We have been sold, my people and I, to be destroyed, to be killed, and to be annihilated. Esther 7:4
At the evening banquet, Queen Esther reveals that she is Jewish, and that Haman has ordered to slaughter of her and all her people. One of the king’s servants then volunteers the information that Haman has built a gallows on which to hang Mordecai, “who spoke up to help the king.” The furious Xerxes orders Haman hanged there instead.
3 Then Queen Esther answered and said, “If I have found favor in your sight, O king, and if it pleases the king, let my life be given me at my petition, and my people at my request. 4 For we have been sold, my people and I, to be destroyed, to be killed, and to be annihilated. Had we been sold as male and female slaves, I would have held my tongue, although the enemy could never compensate for the king’s loss.”
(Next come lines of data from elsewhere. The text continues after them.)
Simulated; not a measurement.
{"formula": "GaN", "space_group": "P6_3mc", "property": "the optical frequencies, with the atoms that move in each", "method": {"name": "lattice dynamics at Γ, starting from the crystal as relaxed in r²SCANh", "program": "our DFT code", "run_in": "r²SCANh", "as_run": ["Our DFT code calculated the vibrations at Γ by perturbation theory in r²SCANh, for the relaxed crystal."], "in_general": "The harmonic frequencies at the zone centre of the primitive cell are calculated in the ground state's own method and magnetic order, for a metal or an insulator. They leave out the longitudinal shift, anharmonicity and the rest of the zone, so they can't show that a crystal is stable. Against 15 or more crystals' measurements, r²SCAN's and HSE06's highest frequency was typically 2 or 3% off, more if soft. Our DFT code gives the force constants, or VASP the forces on displaced atoms, from which our own scripts take them. The scripts impose the crystal's symmetry and the acoustic sum rule, and find the modes."}, "notes": ["Our DFT code calculated the vibrations at Γ by perturbation theory in r²SCANh, for the relaxed crystal."], "values": {"lowest_optical_vibration_at_Γ_in_cm⁻¹": 145, "highest_vibration_at_Γ_without_the_longitudinal_shift_in_cm⁻¹": 711}, "structure": {"cell": {"a": 3.176, "c": 5.168}, "sites": [["Ga", "2b", "1/3", "2/3", 0], ["N", "2b", "1/3", "2/3", 0.377]], "relaxed_in": "r²SCANh", "starting_structure": "a calculated one from the Materials Project"}, "notes_on_the_results": {"notes": ["Optical vibrations at Γ in cm⁻¹, each with the element that has the largest share of its kinetic energy: 145 (×2, 89% Ga), 340 (100% Ga), 538 (83% N), 563 (×2, 83% N), 573 (×2, 89% N), 711 (100% N). In a polar crystal these are the transverse frequencies.", "Each element's frequency in cm⁻¹, if one of its atoms moved in every primitive cell, all in step, with the other atoms held, as a root mean square over sites and directions: Ga 253 and N 557. That leaves out the forces between an atom and its own copies, the nearest 3.2 Å away, so an atom that moved alone could be far faster. The root mean square of all the frequencies at Γ, with the three acoustic ones as zero, is 433 cm⁻¹."]}, "run_times": {"this_calculation": ["Our DFT code, r²SCANh DFPT Γ-point phonons with their ground state (4 atoms, 486 k-points): 6.5 min on 16 vCPUs (Intel Xeon)."]}}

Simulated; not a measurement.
{"formula": "SrTiO3", "space_group": "Pm-3m", "property": "lattice thermal conductivity", "of": {"temperature_K": 300}, "method": {"name": "harmonic phonons by finite displacements in r²SCAN", "program": "Our DFT code for the forces and phonopy 4.13 for the interpolation, with our own scripts for the force constants and sums", "known_error": "In our tests of r²SCAN, 11 of 136 crystals with a measured structure had an imaginary mode, and in 7 crystals whose lowest mode was at 20i to 73i cm⁻¹, VASP's lay within 9 cm⁻¹ of it."}, "notes": ["The remaining notes are on the crystal's structure and ground state.", "The gap in r²SCAN is typically 20 to 30% too narrow, by our tests."], "caution": "Some of these results are doubtful; see the notes after them.", "structure": {"cell": {"a": 3.907}, "sites": [["Sr", "1a", 0, 0, 0], ["Ti", "1b", 0.5, 0.5, 0.5], ["O", "3c", 0, 0.5, 0.5]], "relaxed_in": "r²SCAN", "starting_structure": "a measured one from the Crystallography Open Database"}, "values": {"conductivity_W_per_m_K": null}, "measured": ["The measured thermal conductivity of the lattice is 11 W/(m K), at 300 K, by a one-heater, two-thermometer technique, on a single crystal (Martelli et al., arXiv:1802.05868, 2018).", "Defects scatter too, so a real sample's value tends to lie below a perfect crystal's."], "ground_state": {"method": "r²SCAN", "program": "our DFT code", "energy_above_hull_meV_per_atom": 0, "magnetic_order": "none"}, "notes_on_the_results": {"notes": ["No conductivity was calculated, since the Boltzmann equation needs every phonon to be real.", "There are imaginary modes at 2 of the 6 wavevectors that were calculated. The lowest calculated mode is 86i cm⁻¹ at Γ. It has 67% of its kinetic energy on O and 28% on Ti. O moves furthest. So the crystal would distort at 0 K, unless zero-point motion prevents it. Heat can make such a structure stable, which harmonic phonons can't show."]}, "run_times": {"this_property": ["Our DFT code, r²SCAN single point, 10 runs: from 5 s (5 atoms, 8×8×8 k-mesh) to 72 s (10 atoms, 256 k-points) on 4 vCPUs (Intel Xeon), summing to 5.2 min.", "Our DFT code, r²SCAN single point, 6 runs (20 atoms, 128 k-points): 14 to 23 s each on 16 vCPUs (Intel Xeon), summing to 1.9 min.", "Our DFT code, r²SCAN DFPT permittivity and Born charges with their ground state (5 atoms, 256 k-points, 256-point k-mesh for the field's response in a reduced basis): 34 s on 4 vCPUs (Intel Xeon).", "phonopy, phonon spectrum and thermal properties from given force constants (5 atoms): 3 s on 4 vCPUs (AMD EPYC).", "phonopy, phonon density of states from given force constants (5 atoms): 2 s on 4 vCPUs (AMD EPYC).", "Together these used 53 vCPU-minutes."]}}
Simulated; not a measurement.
{"formula": "La2OSBr2", "space_group": "Pmc2_1", "property": "effective masses", "method": {"name": "r²SCAN+rVV10 without spin–orbit coupling or phonons, as the bare bands' conductivity masses, averaged over each edge's carriers at 300 K", "program": "The DFT code and BoltzTraP2 26.3.1", "known_error": "We have no test on bands as narrow as its holes', whose masses depend strongly on the functional, and whose real carriers often hop as small polarons, while in our tests the electrons' masses of 12 semiconductors were 8% off HSE06's."}, "notes": ["The layers lie in the ac plane.", "A carrier's mass is the harmonic mean over directions.", "The distance to the next band is the least at one k-point, among the states within 0.1 eV of the edge.", "Coordinates of k are in the reciprocal axes of the conventional cell.", "The remaining notes are on the crystal's structure and ground state.", "The gap in r²SCAN+rVV10 is typically 20 to 30% too narrow, by our tests."], "caution": "The crystal's structure or ground state is in some doubt; see the notes after the results.", "structure": {"cell": {"a": 4.164, "b": 10.415, "c": 7.283}, "sites": [["La", "2a", 0, 0.0794, 0], ["La", "2b", 0.5, 0.239, 0.416], ["O", "2a", 0, 0.137, 0.3416], ["S", "2b", 0.5, 0.0538, 0.7023], ["Br", "2a", 0, 0.3986, 0.6132], ["Br", "2b", 0.5, 0.3021, 0.0206]], "relaxed_in": "r²SCAN+rVV10", "starting_structure": "a calculated one from the Alexandria database"}, "values": {"electron_mass_mₑ": 1.1, "electron_masses_by_direction_mₑ": {"along c": 0.73, "along a": 0.79, "along b": 8.9}, "electron_mass_within_layers_mₑ": 0.76, "electron_density_of_states_mass_mₑ": 1.3, "effective_density_of_conduction_states_at_300_K_per_cm3": 3.9e+19, "conduction_bottom_at": "zone-boundary point k = (0, 0.5, 0)", "distance_to_the_next_conduction_band_eV": 0.69, "hole_mass_mₑ": 3.6, "hole_masses_by_direction_mₑ": {"along b": 2.5, "along a": 4.2, "along c": 4.9}, "hole_mass_within_layers_mₑ": 4.5, "hole_density_of_states_mass_mₑ": 3.8, "effective_density_of_valence_states_at_300_K_per_cm3": 1.9e+20, "valence_top_at": "Γ", "distance_to_the_next_valence_band_eV": 0.05}, "ground_state": {"method": "r²SCAN+rVV10", "program": "dft", "energy_above_hull_meV_per_atom": 98, "magnetic_order": "none"}, "notes_on_the_results": {"notes": ["The remaining notes are on the crystal's structure and ground state.", "The crystal's relaxation moved far from the starting structure."]}, "run_times": {"this_property": ["r²SCAN+rVV10 single point with band energies, 6 runs (12 atoms, 36 k-points): from 16 s (bands at 40 k-points) to 41 s (bands at 247 k-points) on 16 vCPUs (Intel Xeon), summing to 3.1 min.", "BoltzTraP2, band interpolation and Boltzmann transport (12 atoms, 7 bands, 572 irreducible k-points): 17 s on 4 vCPUs (AMD EPYC).", "Together these used 51 vCPU-minutes."]}}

7:3, 4 Esther repeated her address of 5:8 and now added her request. Let my life be given: Esther asks the king to spare her life and the lives of her people. This latter appeal was an impassioned plea to the king in which she also disclosed her true identity to him for the first time. Esther told the king that she and her fellow Jewish people have been sold, referring to Haman’s bribe to the king in 3:9.
… Then the king said, “Hang him on it!” So they hanged Haman on the gallows that he had prepared for Mordecai (9,10)
Haman’s fate Haman’s execution is a pure example of poetic justice. It’s also an example of an OT law principle found in Deut. 19:19. There it specifies if a witness against (accuser of) another is proven to have lied, “then do to him as he intended to do to his brother.” Haman’s lies about the Jews were intended to bring about their deaths. It was just that he should die instead.
–> Neither his rich, high position, nor wife and friends who benefited from him could not save him. Execution is the most terrifying thing.
Let us remember that our God planned and carried out His own execution so that we may live. No wonder, many people find it hard to believe!